Against this backdrop, the green light for the use of Western weapons against launching bases on Russian territory was given by the White House and major European capitals (Italy excluded). In itself, if appropriate to the circumstances and modeled on the principle of proportionality, a military response to attacks from enemy territory does not violate international law (ius in bello). These are the same cornerstone principles being invoked by the international courts at The Hague to limit and sanction Israel’s actions. Scholz’s Germany has committed itself to this framework as well, despite its markedly pro-Israel stance. One should recall that Putin has systematically threatened nuclear escalation, ever since the delivery of the first anti-tank Javelins in 2022. The pattern has been repeated with each announcement of new weapons systems to enable the Ukrainians to withstand the impact of the invasion and try to liberate their territories.
Given the deterioration of relations between Zelensky and Biden, Macron is planning to try to create an iconic moment and put Europe at the center of a reawakening of the will of Western democracies by organizing a meeting on June 6, the 80th anniversary of the Normandy landings.
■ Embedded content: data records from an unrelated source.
Calculated properties

| formula | symmetry | system | experimental value | theory | remark | result |
|---|---|---|---|---|---|---|
| In2NP(11-20) surface | P3m1, #156 | 5.7 Å film | - | GGA-PBEsol | - | surface energy σ 0.6 J/m2 |
| HfZrCu2Si4 | P4mm | - | - | GGA-PBE | - | lattice parameter along the a axis 3.696 angstrom; lattice parameter c 9.025 angstrom; crystallographic density Dx 6.857 g/cm^3; average nearest-neighbor distance 2.550 angstrom; avg. distance from Zr to its 12 NNs 2.869 angstrom |
| chalcopyrite As2CdSi(110) surface | - | 4.2 Å film | - | DFT-LDA | - | ionization potential 5.5 eV |
| GeSi2 | P-3m1, #164 | neutral Si on the Ge site (SiGe), under +1% of biaxial strain in the (0001) plane ({111} on the underlying cubic axes), 24-atom cell | - | DFT-LDA | - | calculated largest Eg near the Fermi energy 0.393 eV; calculated E_LUMO − E_HOMO 0.393 eV |
| PdSeS | P212121 | neutral Se-on-S antisite, 24-atom cell | - | GGA-PBEsol | - | mean outward relaxation of the nearest neighbours around the defect 0.043 angstrom; maximum displacement of a host atom from its unrelaxed position 0.071 angstrom |
| In2SSe | Cm, #8 | - | - | PBE+D3(BJ) | - | volume per atom 28 Å^3/atom |
| Pt3SSe4Te | Cm, #8 | - | - | PBE+D3(BJ) | - | ΔEf -0.4 eV atom⁻¹ |
| Mn5Pt2Re | P4/mmm, #123 | - | - | r²SCAN | - | average DOS within approximately ±0.4 eV of the Fermi level 0.750 states/eV per atom; spin polarization ratio near the Fermi energy -13.92 %; highest spin moment of any atom 3.783 μ_B |
| HgS(10-10) surface | P63mc, #186 | 3.6 Å film | - | GGA-PBE | - | conduction band minimum below the vacuum level 4.2 eV |
| F4MgSr | Cmc21, #36 | Li dopant on a Mg site (LiMg), 1 in 4 | - | PET-OMat-S (machine-learned potential) | - | ΔE_sub 5.1 eV |
| AlGaN2 | P-4m2, #115 | neutral vacant N site (VN) (next to 2 Al and 2 Ga), 32-atom cell | - | r²SCAN | - | calculated largest Eg near the Fermi energy 2.324 eV; calculated E_LUMO − E_HOMO 0.000 eV |
| AlAu2 | - | slab cut parallel to the (110) plane, about 9 Å thick | - | DFT-LDA | - | workfunction 5.0 eV |
| MgO2Zn(11-20) surface | P3m1, #156 | 6.6 Å film | - | rigid-ion Morse (force field) | - | surface energy σ 1.3 J/m2 |
| Bi3SbTe6 | Pm | sheet, 1 layer | - | HSE06@PBE | - | calculated minimum direct band gap 1.522 eV |
| AlAs2Ga | R3m, #160 | neutral As on the Ga site (AsGa) (site 2 of 2), 32-atom cell, from the pure elements | - | rev-vdW-DF2 | doubtful: it includes the strain energy of another functional's geometry | formation energy 2.1 eV |
| HfO4Ti | Pmc21, #26 | neutral Hf self-interstitial (Hf_i), 24-atom cell | - | r²SCAN | - | M_tot per cell 0.000 μ_B; highest spin moment of any atom 0.400 μ_B |
| SnGeCSiO8 | Imm2 | - | - | GGA-PBEsol | doubtful: the cell and its end members may not have kept one structure | formation energy referenced to the Imm2 phases of SnGe2SiO8 and SnC2SiO8 192.9 meV/atom |
| zinc-blende AlN(110) surface | - | 10.8 Å film | AlN (P63mc): ionisation energy = 9.5 eV (air-exposed epitaxial film, unchanged after sputter and anneal, synchrotron ARUPS) | HSE06@PBE | - | ionization potential 6.5 eV |
| TiTaMo2 | Imm2 | (010) surface, 6.7 Å film | - | GGA-PBEsol | - | average DOS within approximately ±0.2 eV of the Fermi level 1.230 states/eV per atom |
| CuZnAsBr | R3m | sheet, 4 layers | - | PBE+D3(BJ) | - | average DOS within approximately ±0.2 eV of the Fermi level 0.250 states/eV per atom |
| Sb2TeSe2 | - | sheet | - | PET-OMat-S+D3(BJ) (machine-learned potential) | - | ΔEf -0.1 eV atom⁻¹ |
| Mo3N4Ti | P-6m2, #187 | neutral vacant Mo site (VMo) (site 2 of 2), 32-atom cell | - | PW91 | - | average DOS within approximately ±0.4 eV of the Fermi level 0.425 states/eV per atom |
| GaAl5N6 | P3m1 | Si substituting for N (site 5 of 6), 1 in 24 | - | GGA-PBEsol | - | ΔE_sub 6.6 eV |
| BiSbSeTe2 | Cm | neutral Se vacancy (6-fold site), 30-atom cell, from the pure elements | - | TPSS | doubtful: it includes the strain energy of another functional's geometry | formation energy 2.1 eV |
| CSi5(100) surface | I-4m2, #119 | 3.6 Å film, hydrogen-capped | - | GGA-PBEsol | - | γ (relative to bulk and molecular H2) -0.137 J/m2 |
| As2Se3 | - | neutral As on the Se site (AsSe) (site 1 of 2) in a sheet, 30-atom cell | - | HSE06@PBE | - | conduction band minimum below the vacuum level 4.5 eV |
| Ti(0001) surface | P6/mmm, #191 | 6.5 Å film | - | GGA-PBEsol | - | average DOS within approximately ±0.2 eV of the Fermi level 1.284 states/eV per atom |
| GeHf2O8Sn | Immm, #71 | neutral O self-interstitial (O_i), 36-atom cell, from the pure elements | - | GGA-PBEsol | - | formation energy 1.4 eV |
| Cd5HgS6(010) surface | Cm, #8 | 12.6 Å film | - | DFT-LDA | - | ionization potential 5.9 eV |
| Sb3GaSe2S2Te2 | Cm | - | - | r2SCAN+D3(BJ) | doubtful: the cell and its end members may not have kept one structure | formation energy referenced to the Cm phases of Sb3GaSe4Te2 and Sb3GaS4Te2 14.66 meV/atom |
| MgO3Pb | R3c, #161 | Cu dopant on a Mg site (CuMg), 1 in 8 | - | GGA-PBEsol | - | M_tot per cell 1.074 μ_B; highest spin moment of any atom 0.683 μ_B |
| KS2Y(11-20) surface | R-3m, #166 | 10.1 Å film | - | GGA-PBE | - | surface energy σ 0.7 J/m2 |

We are now in the run-up to the European elections, and this plan can also be read as a response to the Ursula von der Leyen-supporting right’s increasingly gloomy and militaristic campaign.
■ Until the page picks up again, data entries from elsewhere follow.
Crystal  Case  Theory  Remark  Result
a-InGaZnO (In:Ga:Zn = 10:1:1)  O atom (bonded to 4 In at 2.15 to 2.42 Å), defect-free quenched configuration #3  HSE06 on r²SCAN geometries  such values missed their lab check; a learned potential made the glass  ¹⁷O quadrupolar coupling constant C_Q 3.19 MHz
a-InGaZnO (In:Ga:Zn = 1:1:2)  O atom (bonded to 2 In and 2 Zn at 1.93 to 2.22 Å), defect-free quenched configuration #2  HSE06 on r²SCAN geometries  such values missed their lab check; a learned potential made the glass  ¹⁷O quadrupolar coupling constant C_Q -1.62 MHz
amorphous indium zinc oxide with an atomic In:Zn ratio of 1:3  O atom (bonded to 1 In and 3 Zn at 2.00 to 2.16 Å), defect-free quenched configuration #1  r²SCAN with semicore states  such values missed their lab check; a learned potential made the glass; the sign means little, as η is near 1  ¹⁷O quadrupolar coupling constant C_Q 1.85 MHz
amorphous In-Ga-Zn oxide (In:Ga:Zn = 2:1:2)  O atom (bonded to 1 Ga and 2 Zn at 1.82 to 1.95 Å), defect-free, quenched sample 2  r²SCAN with semicore states  such values missed their lab check; a learned potential made the glass  ¹⁷O quadrupolar coupling constant C_Q 4.90 MHz
reduced-density amorphous InGaZnO₄ (ρ = 5.53 g cm⁻³)  O atom (bonded to 1 In and 3 Zn; 2.58 Å from the defect) at an O vacancy holding one H (charge -1; as H on metal; the missing O was bonded to 1 Ga and 2 Zn; nearest metals Ga at 1.6 Å, Zn at 2.4 Å, Zn at 2.8 Å, Zn at 3.3 Å and Ga at 3.3 Å)  HSE06 on r²SCAN geometries  such values missed their lab check; a learned potential made the glass; metals trap two of the electrons, and in HSE06 such forms are almost never as stable as charge +1; the sign means little, as η is near 1  ¹⁷O quadrupolar coupling constant C_Q -3.86 MHz
a-InGaZnO (In:Ga:Zn = 1:1:4)  O atom (bonded to 1 In and 3 Zn; 3.95 Å from the defect) at interstitial H (charge -1; as a hydroxyl; nearest metals Zn at 2.4 Å, Zn at 2.5 Å, Ga at 2.5 Å, Ga at 2.8 Å and In at 3.2 Å)  r²SCAN  such values missed their lab check; a learned potential made the glass; it may ionize in a larger cell; metals trap two of the electrons, and in HSE06 such forms are almost never as stable as charge +1; includes a lasting rearrangement of the glass  ¹⁷O quadrupolar coupling constant C_Q -1.69 MHz; quadrupolar asymmetry parameter ηQ 0.49
amorphous Ga2O3  O atom (bonded to 3 Ga; 3.56 Å from the defect) at interstitial H (charge +1; as a hydroxyl; nearest metals Ga at 2.4 Å, Ga at 2.4 Å, Ga at 2.7 Å, Ga at 2.7 Å and Ga at 2.7 Å)  LAK on r²SCAN geometries  such values missed their lab check; a learned potential made the glass  ¹⁷O quadrupolar coupling constant C_Q 6.05 MHz
amorphous In-Ga-Zn oxide (In:Ga:Zn = 5:1:6)  O atom (bonded to 3 In and 1 Zn; 3.32 Å from the defect) at interstitial H (charge -1; as H on metal; nearest metals Zn at 1.7 Å, Zn at 1.8 Å, In at 2.6 Å, In at 2.9 Å and Ga at 3.0 Å)  r²SCAN  such values missed their lab check; a learned potential made the glass; usually not the lowest form at this charge  ¹⁷O quadrupolar coupling constant C_Q -2.54 MHz; quadrupolar asymmetry parameter ηQ 0.73
a-InGaZnO (In:Ga:Zn = 4:2:3)  O atom (bonded to 2 In and 2 Zn; 3.26 Å from the defect) at an O vacancy (charge 0; the missing O was bonded to 3 In and 1 Zn; nearest metals In at 1.7 Å, In at 2.1 Å, Zn at 2.4 Å, In at 2.7 Å and Zn at 3.1 Å)  LAK on r²SCAN geometries  such values missed their lab check; a learned potential made the glass; it may ionize in a larger cell  ¹⁷O quadrupolar coupling constant C_Q 2.12 MHz
a-InGaZnO (In:Ga:Zn = 1:3:6)  O atom (bonded to 1 In, 1 Ga and 2 Zn; 3.37 Å from the defect) at an O vacancy (charge 0; the missing O was bonded to 1 Ga and 3 Zn; nearest metals Zn at 1.5 Å, Ga at 1.5 Å, Zn at 2.0 Å, Zn at 2.3 Å and Zn at 3.4 Å)  r²SCAN  such values missed their lab check; a learned potential made the glass  ¹⁷O quadrupolar coupling constant C_Q -3.20 MHz; quadrupolar asymmetry parameter ηQ 0.71
a-InGaZnO (In:Ga:Zn = 3:1:2)  O atom (bonded to 1 In, 1 Ga and 2 Zn; 2.76 Å from the defect) at interstitial H (charge +1; as a hydroxyl; nearest metals Zn at 2.3 Å, Zn at 2.4 Å, In at 2.6 Å, In at 2.6 Å and In at 2.8 Å)  HSE06 on r²SCAN geometries  such values missed their lab check; a learned potential made the glass  ¹⁷O quadrupolar coupling constant C_Q -2.81 MHz
amorphous indium gallium oxide with an atomic In:Ga ratio of 1:1  O atom (bonded to 2 In and 2 Ga; 3.09 Å from the defect) at interstitial H (charge -1; as H on metal; nearest metals In at 1.8 Å, Ga at 2.1 Å, In at 2.3 Å, Ga at 3.3 Å and In at 3.4 Å)  HSE06 on r²SCAN geometries  such values missed their lab check; a learned potential made the glass; usually not the lowest form at this charge  ¹⁷O quadrupolar coupling constant C_Q -1.59 MHz
a-InGaZnO (In:Ga:Zn = 1:2:1)  O atom (of a hydroxyl; neighbours Ga at 1.85 Å (which has 4 O), In at 2.13 Å (5 O); H at 0.999 Å; 1.0 Å from the defect) at interstitial H (charge -1; as a hydroxyl; nearest metals Ga at 2.5 Å, Ga at 2.6 Å, Ga at 2.6 Å, In at 2.7 Å and Ga at 3.4 Å)  LAK on r²SCAN geometries  such values missed their lab check; a learned potential made the glass; metals trap two of the electrons, and in HSE06 such forms are almost never as stable as charge +1; includes a lasting rearrangement of the glass; the sign means little, as η is near 1  ¹⁷O quadrupolar coupling constant C_Q 5.07 MHz; quadrupolar asymmetry parameter ηQ 0.95
a-InGaZnO (In:Ga:Zn = 5:1:3)  O atom (bonded to 2 In and 1 Ga at 1.85 to 2.12 Å), defect-free quenched configuration #4  HSE06 on r²SCAN geometries  such values missed their lab check; a learned potential made the glass  ¹⁷O quadrupolar coupling constant C_Q 6.28 MHz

This plan begins from an unavoidable starting point (the need to deter Putin), but has numerous limitations, starting with the controversy over what kind of response is considered “proportionate”; or the fact that Western governments tend to act in an uncoordinated fashion, with the countries further east at the forefront of setting the agenda. At the same time, provocative actions cannot be ruled out, given the uncertainties of the political situation in Kyiv as well as Moscow. The Kremlin will certainly invoke the right to defend itself, including to strike any base in Europe from which it deems that an attack on its own territory originated. As we have long reiterated in this newspaper, the risk is not so much of a vertical escalation but rather of a horizontal one; that is, one leading to our increasing involvement.
In the meantime, no one is even talking about negotiations. Both the Americans and the Chinese are shying away from the peace conference convened in Switzerland in mid-June. Everything seems to hang on the upcoming elections in the West, with Vladimir Putin’s fate remaining inextricably linked to that of populist right-wingers. More proof that the crossroads ahead is as political as it gets.